### [Text section]
________________
Well what about (2,2) ?

- Loser66

I think set of all a, b such that a =b

- anonymous

All cases where a=b.

- Empty

;)

- freckles

\[a=\frac{m}{n} \text{ and } b=\frac{r}{s} \\ \frac{a}{b}+\frac{b}{a}=\frac{(ms)^2+(rn)^2}{mrns}\]
I was kinda thinking about doing something with Pythagorean triplets

- ganeshie8

Haha right, \(\{(t,t)| t\in \mathbb{Q^{+}}\}\)
no other pairs ?

- Empty

Hmmm it would be really nice if we weren't restricted to positive values for a and b.

- ganeshie8

this is part of a problem where a, b happen to be positive rationals
letting a,b negative simplifies the work is it ?
________________
### [Problem description]
Use the forum thread about values of a and b to answer these three questions, numbering the answers the same way.
1. Which specific pair does the first line ask about?
2. What was someone "kinda thinking about doing something with"?
3. What kind of numbers do a and b "happen to be" in the larger problem?

### [Stored data]
________________
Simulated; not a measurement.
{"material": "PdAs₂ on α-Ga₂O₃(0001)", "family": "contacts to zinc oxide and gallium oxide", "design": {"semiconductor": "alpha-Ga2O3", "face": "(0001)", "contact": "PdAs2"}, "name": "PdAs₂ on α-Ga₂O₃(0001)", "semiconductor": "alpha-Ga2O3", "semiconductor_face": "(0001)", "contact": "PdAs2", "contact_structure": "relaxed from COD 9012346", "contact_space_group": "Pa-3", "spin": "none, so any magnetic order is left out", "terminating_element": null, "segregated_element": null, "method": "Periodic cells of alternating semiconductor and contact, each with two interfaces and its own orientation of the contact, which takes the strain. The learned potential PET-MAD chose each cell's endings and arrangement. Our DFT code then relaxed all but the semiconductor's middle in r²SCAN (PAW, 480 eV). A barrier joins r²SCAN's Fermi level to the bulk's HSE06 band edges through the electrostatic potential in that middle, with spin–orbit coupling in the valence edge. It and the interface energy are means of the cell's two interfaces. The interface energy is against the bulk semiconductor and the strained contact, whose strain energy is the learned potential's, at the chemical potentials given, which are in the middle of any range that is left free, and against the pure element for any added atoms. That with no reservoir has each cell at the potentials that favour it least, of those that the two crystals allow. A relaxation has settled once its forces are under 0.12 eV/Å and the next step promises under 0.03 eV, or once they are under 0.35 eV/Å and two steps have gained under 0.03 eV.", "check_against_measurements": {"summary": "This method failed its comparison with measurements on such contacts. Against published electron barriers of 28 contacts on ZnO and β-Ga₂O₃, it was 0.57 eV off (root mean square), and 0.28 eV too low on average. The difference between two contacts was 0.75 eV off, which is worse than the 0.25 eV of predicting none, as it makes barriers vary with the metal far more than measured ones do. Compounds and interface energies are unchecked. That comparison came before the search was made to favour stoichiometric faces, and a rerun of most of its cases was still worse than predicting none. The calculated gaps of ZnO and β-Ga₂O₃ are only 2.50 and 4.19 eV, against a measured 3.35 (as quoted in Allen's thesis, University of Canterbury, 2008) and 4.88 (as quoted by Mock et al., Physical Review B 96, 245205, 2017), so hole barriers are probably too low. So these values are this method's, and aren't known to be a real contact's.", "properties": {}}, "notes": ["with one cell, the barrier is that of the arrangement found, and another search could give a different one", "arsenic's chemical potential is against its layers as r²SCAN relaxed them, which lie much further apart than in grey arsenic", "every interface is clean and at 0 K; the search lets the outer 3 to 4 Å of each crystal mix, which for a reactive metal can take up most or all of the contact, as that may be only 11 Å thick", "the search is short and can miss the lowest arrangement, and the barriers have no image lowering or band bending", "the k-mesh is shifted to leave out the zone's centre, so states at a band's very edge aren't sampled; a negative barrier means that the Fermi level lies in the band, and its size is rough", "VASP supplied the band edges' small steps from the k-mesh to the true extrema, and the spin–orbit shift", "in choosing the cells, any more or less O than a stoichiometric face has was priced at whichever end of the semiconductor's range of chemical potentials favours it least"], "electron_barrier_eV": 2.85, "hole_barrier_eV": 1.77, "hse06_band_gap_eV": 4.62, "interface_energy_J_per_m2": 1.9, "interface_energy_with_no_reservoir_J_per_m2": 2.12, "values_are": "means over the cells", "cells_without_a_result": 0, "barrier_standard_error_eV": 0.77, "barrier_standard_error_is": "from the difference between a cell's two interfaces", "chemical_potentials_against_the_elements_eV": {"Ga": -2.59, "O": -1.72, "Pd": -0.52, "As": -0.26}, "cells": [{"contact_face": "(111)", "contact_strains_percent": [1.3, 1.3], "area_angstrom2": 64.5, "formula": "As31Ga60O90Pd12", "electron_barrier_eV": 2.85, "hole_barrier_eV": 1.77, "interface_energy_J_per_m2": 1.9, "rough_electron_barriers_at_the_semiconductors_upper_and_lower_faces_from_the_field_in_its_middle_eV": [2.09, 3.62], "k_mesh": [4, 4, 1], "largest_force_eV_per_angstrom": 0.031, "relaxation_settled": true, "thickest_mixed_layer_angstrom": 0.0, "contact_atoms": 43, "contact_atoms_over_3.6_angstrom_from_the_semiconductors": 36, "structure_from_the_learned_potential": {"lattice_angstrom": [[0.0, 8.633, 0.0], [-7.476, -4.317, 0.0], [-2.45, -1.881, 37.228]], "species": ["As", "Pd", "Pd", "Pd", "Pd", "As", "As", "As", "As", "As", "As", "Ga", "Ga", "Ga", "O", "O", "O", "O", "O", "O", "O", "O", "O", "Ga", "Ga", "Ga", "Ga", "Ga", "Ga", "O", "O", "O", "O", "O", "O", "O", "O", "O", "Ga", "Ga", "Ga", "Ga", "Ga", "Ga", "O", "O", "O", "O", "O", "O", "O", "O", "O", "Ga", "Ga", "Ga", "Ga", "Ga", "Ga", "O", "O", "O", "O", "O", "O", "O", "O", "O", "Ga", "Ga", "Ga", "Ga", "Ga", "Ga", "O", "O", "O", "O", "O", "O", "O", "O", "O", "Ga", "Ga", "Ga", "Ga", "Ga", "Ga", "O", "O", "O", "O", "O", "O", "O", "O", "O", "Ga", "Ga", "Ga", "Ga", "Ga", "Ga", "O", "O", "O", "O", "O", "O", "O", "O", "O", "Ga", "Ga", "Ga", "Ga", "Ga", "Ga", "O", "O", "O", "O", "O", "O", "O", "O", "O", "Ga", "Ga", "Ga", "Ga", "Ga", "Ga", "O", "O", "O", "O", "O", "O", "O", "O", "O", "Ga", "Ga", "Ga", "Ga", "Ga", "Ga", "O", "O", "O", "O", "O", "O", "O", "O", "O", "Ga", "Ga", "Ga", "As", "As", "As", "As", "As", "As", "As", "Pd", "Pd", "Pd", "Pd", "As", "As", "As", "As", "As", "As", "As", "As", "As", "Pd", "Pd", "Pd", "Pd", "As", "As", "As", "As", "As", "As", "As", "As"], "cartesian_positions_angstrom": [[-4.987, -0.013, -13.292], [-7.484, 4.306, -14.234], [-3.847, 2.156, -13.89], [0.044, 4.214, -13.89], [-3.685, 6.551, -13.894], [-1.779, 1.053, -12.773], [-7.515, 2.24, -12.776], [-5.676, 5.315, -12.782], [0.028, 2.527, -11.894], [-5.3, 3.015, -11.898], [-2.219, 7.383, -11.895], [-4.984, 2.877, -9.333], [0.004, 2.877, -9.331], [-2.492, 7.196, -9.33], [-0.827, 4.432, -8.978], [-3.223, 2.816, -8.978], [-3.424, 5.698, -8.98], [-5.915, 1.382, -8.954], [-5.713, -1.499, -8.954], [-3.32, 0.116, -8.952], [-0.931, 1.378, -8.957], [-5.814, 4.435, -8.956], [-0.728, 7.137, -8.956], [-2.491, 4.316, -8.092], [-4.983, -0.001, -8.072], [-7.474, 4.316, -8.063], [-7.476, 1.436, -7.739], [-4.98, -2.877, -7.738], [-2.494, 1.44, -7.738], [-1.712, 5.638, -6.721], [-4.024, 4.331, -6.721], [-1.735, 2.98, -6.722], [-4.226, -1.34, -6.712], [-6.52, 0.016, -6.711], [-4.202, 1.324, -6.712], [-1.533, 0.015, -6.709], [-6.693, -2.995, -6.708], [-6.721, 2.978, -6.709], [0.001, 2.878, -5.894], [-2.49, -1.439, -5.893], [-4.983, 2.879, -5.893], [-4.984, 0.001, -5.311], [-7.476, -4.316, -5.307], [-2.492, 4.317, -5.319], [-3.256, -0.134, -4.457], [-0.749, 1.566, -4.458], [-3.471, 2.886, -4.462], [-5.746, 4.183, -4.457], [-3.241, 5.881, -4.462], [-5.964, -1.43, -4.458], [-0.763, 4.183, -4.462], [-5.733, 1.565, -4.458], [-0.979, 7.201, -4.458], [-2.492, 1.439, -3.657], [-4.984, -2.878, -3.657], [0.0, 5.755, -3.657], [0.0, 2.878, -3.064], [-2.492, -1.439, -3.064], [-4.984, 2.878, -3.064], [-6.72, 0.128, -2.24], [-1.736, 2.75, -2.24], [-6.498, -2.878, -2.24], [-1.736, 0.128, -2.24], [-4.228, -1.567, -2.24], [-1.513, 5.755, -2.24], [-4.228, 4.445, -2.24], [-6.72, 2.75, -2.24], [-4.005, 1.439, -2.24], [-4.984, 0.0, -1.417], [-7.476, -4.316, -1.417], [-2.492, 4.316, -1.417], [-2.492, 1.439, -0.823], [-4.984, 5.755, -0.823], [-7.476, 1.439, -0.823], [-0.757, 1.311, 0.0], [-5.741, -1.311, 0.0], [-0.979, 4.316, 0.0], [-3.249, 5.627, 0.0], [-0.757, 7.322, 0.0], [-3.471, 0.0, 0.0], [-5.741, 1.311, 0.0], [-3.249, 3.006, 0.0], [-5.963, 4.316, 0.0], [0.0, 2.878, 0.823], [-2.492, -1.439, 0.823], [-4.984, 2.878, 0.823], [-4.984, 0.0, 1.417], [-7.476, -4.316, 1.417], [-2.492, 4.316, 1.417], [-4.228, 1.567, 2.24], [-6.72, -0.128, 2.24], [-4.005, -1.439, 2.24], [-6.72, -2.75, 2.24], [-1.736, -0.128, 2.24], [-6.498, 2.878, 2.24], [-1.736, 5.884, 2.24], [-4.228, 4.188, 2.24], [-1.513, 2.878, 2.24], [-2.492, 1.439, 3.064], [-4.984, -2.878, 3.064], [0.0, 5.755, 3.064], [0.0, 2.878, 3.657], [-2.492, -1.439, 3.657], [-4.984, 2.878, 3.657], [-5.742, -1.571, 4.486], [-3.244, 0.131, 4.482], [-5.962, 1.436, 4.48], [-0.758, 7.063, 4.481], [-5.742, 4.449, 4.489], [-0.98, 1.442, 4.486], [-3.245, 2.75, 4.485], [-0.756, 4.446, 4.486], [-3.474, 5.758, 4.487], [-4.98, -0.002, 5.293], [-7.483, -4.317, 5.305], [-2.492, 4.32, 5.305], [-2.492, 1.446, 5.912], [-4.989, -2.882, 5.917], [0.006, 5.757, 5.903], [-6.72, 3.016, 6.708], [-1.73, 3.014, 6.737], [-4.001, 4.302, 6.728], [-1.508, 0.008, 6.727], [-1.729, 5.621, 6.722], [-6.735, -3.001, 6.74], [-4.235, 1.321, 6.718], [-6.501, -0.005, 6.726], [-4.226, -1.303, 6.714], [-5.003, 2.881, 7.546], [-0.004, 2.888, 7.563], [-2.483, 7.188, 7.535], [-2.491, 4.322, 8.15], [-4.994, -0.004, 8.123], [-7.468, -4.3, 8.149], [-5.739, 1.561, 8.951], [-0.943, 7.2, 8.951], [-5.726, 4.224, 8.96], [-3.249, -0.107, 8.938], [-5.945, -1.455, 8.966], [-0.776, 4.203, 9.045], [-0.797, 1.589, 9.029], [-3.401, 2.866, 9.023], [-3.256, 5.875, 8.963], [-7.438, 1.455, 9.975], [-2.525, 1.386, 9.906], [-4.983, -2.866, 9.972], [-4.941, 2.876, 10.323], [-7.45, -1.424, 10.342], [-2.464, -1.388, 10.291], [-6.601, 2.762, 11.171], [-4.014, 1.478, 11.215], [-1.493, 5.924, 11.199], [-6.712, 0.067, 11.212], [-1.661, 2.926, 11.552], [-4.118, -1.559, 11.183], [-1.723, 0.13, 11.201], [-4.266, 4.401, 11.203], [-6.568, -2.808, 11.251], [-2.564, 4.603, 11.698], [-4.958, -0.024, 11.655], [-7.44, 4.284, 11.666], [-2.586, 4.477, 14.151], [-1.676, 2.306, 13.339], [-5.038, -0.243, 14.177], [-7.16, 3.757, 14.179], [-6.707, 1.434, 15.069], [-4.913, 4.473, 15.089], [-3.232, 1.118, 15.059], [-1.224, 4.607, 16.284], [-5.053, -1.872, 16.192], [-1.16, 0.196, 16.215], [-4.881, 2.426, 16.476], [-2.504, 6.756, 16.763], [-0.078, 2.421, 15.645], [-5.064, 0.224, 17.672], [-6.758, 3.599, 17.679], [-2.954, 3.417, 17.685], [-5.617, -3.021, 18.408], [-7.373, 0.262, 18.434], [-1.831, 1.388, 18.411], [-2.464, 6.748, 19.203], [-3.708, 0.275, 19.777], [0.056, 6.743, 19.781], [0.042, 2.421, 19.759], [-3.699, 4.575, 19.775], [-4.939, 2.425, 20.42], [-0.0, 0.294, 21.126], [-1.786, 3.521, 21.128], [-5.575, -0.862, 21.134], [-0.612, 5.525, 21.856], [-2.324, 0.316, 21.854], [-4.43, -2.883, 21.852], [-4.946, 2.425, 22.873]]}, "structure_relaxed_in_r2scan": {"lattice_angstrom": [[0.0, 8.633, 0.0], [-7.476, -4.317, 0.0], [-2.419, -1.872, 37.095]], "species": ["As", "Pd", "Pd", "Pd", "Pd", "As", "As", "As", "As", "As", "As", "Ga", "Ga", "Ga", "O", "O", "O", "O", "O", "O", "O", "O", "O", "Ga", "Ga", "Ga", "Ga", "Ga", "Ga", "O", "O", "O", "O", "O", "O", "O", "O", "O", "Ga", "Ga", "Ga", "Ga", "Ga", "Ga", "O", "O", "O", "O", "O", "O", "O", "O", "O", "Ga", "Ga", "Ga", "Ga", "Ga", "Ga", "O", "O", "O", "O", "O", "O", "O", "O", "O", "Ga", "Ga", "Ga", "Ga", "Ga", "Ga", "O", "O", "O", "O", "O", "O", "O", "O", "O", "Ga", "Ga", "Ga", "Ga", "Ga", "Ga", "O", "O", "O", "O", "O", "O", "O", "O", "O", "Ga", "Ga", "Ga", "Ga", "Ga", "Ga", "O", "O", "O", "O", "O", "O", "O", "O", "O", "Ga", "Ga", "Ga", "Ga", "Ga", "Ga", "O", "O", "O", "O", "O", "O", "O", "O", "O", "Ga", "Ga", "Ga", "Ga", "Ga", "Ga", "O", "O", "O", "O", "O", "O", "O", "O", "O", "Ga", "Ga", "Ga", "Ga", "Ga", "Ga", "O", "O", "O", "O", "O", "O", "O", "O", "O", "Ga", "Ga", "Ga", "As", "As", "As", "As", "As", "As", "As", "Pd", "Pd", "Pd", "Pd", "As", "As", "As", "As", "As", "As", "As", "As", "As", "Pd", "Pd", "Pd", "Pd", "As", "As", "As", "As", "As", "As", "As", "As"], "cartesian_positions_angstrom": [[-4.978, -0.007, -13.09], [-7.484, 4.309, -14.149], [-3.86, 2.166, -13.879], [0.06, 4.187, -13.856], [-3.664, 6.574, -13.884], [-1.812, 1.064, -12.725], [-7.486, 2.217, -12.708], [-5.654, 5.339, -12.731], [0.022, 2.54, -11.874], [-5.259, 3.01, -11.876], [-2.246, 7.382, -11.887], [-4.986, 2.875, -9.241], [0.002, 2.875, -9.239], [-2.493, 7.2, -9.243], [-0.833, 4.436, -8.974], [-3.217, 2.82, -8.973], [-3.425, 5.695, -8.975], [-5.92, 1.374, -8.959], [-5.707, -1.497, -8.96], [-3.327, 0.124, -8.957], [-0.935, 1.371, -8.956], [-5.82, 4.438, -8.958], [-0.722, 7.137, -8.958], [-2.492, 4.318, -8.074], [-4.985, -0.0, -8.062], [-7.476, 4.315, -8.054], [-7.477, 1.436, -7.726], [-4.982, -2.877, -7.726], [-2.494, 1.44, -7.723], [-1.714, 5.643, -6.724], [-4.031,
________________
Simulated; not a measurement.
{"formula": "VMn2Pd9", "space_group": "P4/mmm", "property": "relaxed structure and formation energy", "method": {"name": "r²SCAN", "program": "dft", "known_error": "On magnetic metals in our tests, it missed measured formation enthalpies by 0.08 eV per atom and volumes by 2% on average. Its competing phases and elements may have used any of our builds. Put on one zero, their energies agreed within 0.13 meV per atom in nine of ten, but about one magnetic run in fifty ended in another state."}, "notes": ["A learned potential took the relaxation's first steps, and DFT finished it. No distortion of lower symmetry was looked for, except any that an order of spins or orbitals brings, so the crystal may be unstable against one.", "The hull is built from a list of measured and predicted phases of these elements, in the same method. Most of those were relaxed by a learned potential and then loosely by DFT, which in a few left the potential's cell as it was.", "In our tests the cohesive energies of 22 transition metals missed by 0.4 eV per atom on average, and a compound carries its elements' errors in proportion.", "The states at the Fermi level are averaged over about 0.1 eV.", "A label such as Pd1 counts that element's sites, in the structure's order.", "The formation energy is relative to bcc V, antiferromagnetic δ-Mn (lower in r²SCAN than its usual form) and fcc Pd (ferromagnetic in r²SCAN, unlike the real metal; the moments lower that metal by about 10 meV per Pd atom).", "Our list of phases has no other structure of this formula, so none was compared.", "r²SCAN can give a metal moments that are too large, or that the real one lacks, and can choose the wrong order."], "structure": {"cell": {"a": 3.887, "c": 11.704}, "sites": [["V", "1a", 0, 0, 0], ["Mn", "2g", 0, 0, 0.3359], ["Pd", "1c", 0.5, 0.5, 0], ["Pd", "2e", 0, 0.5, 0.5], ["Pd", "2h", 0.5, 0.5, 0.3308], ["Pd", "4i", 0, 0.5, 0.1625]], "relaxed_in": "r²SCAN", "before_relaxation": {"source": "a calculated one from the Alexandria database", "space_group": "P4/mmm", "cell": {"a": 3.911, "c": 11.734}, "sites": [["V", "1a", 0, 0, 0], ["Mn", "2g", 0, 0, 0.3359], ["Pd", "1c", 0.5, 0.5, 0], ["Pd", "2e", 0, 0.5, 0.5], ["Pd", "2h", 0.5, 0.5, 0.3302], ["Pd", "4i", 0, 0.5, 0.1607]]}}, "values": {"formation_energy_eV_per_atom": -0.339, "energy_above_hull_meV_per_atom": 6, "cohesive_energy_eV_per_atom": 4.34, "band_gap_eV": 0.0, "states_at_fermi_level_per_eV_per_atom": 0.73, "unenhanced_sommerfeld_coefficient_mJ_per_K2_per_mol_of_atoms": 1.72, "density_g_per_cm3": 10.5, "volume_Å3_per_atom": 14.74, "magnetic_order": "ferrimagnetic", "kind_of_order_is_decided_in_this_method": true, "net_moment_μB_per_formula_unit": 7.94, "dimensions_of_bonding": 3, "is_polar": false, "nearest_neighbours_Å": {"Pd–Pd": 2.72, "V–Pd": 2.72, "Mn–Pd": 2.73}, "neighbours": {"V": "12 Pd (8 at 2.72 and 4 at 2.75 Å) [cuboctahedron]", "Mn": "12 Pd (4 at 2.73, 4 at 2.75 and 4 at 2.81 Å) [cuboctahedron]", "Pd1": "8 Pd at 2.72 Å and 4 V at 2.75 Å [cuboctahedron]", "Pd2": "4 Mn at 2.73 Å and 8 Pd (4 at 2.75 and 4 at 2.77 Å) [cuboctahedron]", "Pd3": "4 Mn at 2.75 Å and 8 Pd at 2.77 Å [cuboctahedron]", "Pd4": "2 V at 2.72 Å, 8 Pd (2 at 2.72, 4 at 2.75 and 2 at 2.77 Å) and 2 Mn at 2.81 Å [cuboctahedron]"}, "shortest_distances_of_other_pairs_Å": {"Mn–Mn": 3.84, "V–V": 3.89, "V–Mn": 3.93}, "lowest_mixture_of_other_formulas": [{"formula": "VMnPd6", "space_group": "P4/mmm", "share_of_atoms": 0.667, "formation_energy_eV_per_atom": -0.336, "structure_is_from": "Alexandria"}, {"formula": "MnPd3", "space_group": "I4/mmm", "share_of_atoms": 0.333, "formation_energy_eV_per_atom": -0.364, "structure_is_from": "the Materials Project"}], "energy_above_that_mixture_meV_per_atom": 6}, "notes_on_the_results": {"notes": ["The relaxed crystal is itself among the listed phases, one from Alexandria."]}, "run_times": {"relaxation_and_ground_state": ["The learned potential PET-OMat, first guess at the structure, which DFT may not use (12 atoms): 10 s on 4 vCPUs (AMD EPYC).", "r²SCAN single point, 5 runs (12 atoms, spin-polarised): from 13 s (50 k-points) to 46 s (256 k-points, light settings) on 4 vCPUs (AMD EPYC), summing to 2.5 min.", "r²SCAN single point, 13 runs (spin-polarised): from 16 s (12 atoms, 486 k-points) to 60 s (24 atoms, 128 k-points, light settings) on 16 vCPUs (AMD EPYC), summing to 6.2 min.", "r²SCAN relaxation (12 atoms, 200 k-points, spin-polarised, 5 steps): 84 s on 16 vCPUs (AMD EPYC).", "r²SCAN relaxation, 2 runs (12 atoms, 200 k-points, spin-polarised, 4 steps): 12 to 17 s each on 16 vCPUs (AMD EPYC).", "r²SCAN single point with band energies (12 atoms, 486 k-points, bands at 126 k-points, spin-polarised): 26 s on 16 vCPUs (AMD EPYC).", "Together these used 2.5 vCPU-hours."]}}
________________
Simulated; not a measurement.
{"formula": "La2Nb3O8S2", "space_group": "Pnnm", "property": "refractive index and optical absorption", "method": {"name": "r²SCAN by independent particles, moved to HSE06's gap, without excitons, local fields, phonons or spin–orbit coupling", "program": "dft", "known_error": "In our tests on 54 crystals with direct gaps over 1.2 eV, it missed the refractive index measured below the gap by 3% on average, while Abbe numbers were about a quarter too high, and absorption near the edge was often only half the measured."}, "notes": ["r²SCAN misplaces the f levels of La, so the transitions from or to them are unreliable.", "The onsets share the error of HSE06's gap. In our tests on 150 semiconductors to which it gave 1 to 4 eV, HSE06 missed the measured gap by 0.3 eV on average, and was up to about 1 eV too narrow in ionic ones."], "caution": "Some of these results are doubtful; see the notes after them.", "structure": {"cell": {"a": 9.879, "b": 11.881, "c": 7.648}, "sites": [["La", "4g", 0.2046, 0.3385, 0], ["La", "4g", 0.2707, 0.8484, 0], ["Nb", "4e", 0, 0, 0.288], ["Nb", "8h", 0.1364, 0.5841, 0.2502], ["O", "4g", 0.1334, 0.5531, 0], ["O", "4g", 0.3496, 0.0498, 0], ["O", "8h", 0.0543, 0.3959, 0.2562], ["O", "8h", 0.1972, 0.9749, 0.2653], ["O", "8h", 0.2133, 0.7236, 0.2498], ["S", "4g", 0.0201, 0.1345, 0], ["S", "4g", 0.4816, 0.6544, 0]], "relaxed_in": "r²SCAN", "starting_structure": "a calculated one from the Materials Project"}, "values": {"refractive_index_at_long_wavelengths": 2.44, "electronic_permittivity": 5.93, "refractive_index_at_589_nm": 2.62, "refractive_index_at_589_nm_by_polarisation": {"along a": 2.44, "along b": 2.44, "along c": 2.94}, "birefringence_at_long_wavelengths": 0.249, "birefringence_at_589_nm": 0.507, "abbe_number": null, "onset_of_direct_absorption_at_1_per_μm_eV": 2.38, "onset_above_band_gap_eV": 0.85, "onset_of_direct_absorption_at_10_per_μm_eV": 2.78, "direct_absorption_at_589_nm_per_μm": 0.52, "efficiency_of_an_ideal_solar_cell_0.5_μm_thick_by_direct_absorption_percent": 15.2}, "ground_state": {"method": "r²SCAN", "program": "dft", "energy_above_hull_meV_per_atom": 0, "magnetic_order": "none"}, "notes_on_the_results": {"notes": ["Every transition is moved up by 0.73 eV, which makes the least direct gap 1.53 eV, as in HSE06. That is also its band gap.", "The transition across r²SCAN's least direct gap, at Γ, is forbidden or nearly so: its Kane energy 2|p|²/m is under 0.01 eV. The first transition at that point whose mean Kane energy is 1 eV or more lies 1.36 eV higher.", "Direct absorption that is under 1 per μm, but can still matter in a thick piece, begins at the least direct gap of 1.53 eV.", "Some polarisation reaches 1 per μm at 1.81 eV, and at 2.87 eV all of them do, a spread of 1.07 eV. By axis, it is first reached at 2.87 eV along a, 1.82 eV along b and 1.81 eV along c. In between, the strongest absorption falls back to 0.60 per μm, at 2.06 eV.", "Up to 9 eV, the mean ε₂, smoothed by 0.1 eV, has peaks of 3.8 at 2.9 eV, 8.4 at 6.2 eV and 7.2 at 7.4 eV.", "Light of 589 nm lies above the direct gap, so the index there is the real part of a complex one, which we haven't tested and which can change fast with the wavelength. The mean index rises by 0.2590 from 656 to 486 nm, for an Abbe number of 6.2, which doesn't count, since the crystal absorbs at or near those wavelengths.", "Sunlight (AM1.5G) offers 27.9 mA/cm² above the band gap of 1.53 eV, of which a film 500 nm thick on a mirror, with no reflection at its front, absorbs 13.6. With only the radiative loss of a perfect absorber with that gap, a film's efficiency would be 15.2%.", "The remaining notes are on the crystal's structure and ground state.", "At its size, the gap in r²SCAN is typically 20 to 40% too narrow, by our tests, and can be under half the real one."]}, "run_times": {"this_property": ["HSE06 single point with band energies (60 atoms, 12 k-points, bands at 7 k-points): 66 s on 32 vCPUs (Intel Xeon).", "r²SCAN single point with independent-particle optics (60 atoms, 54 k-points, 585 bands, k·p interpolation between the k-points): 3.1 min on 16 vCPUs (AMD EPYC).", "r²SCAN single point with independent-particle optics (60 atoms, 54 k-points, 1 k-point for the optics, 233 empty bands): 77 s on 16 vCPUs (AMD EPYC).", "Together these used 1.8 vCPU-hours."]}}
________________
### [Response]
1. (2,2)
2. Pythagorean triplets
3. Positive rationals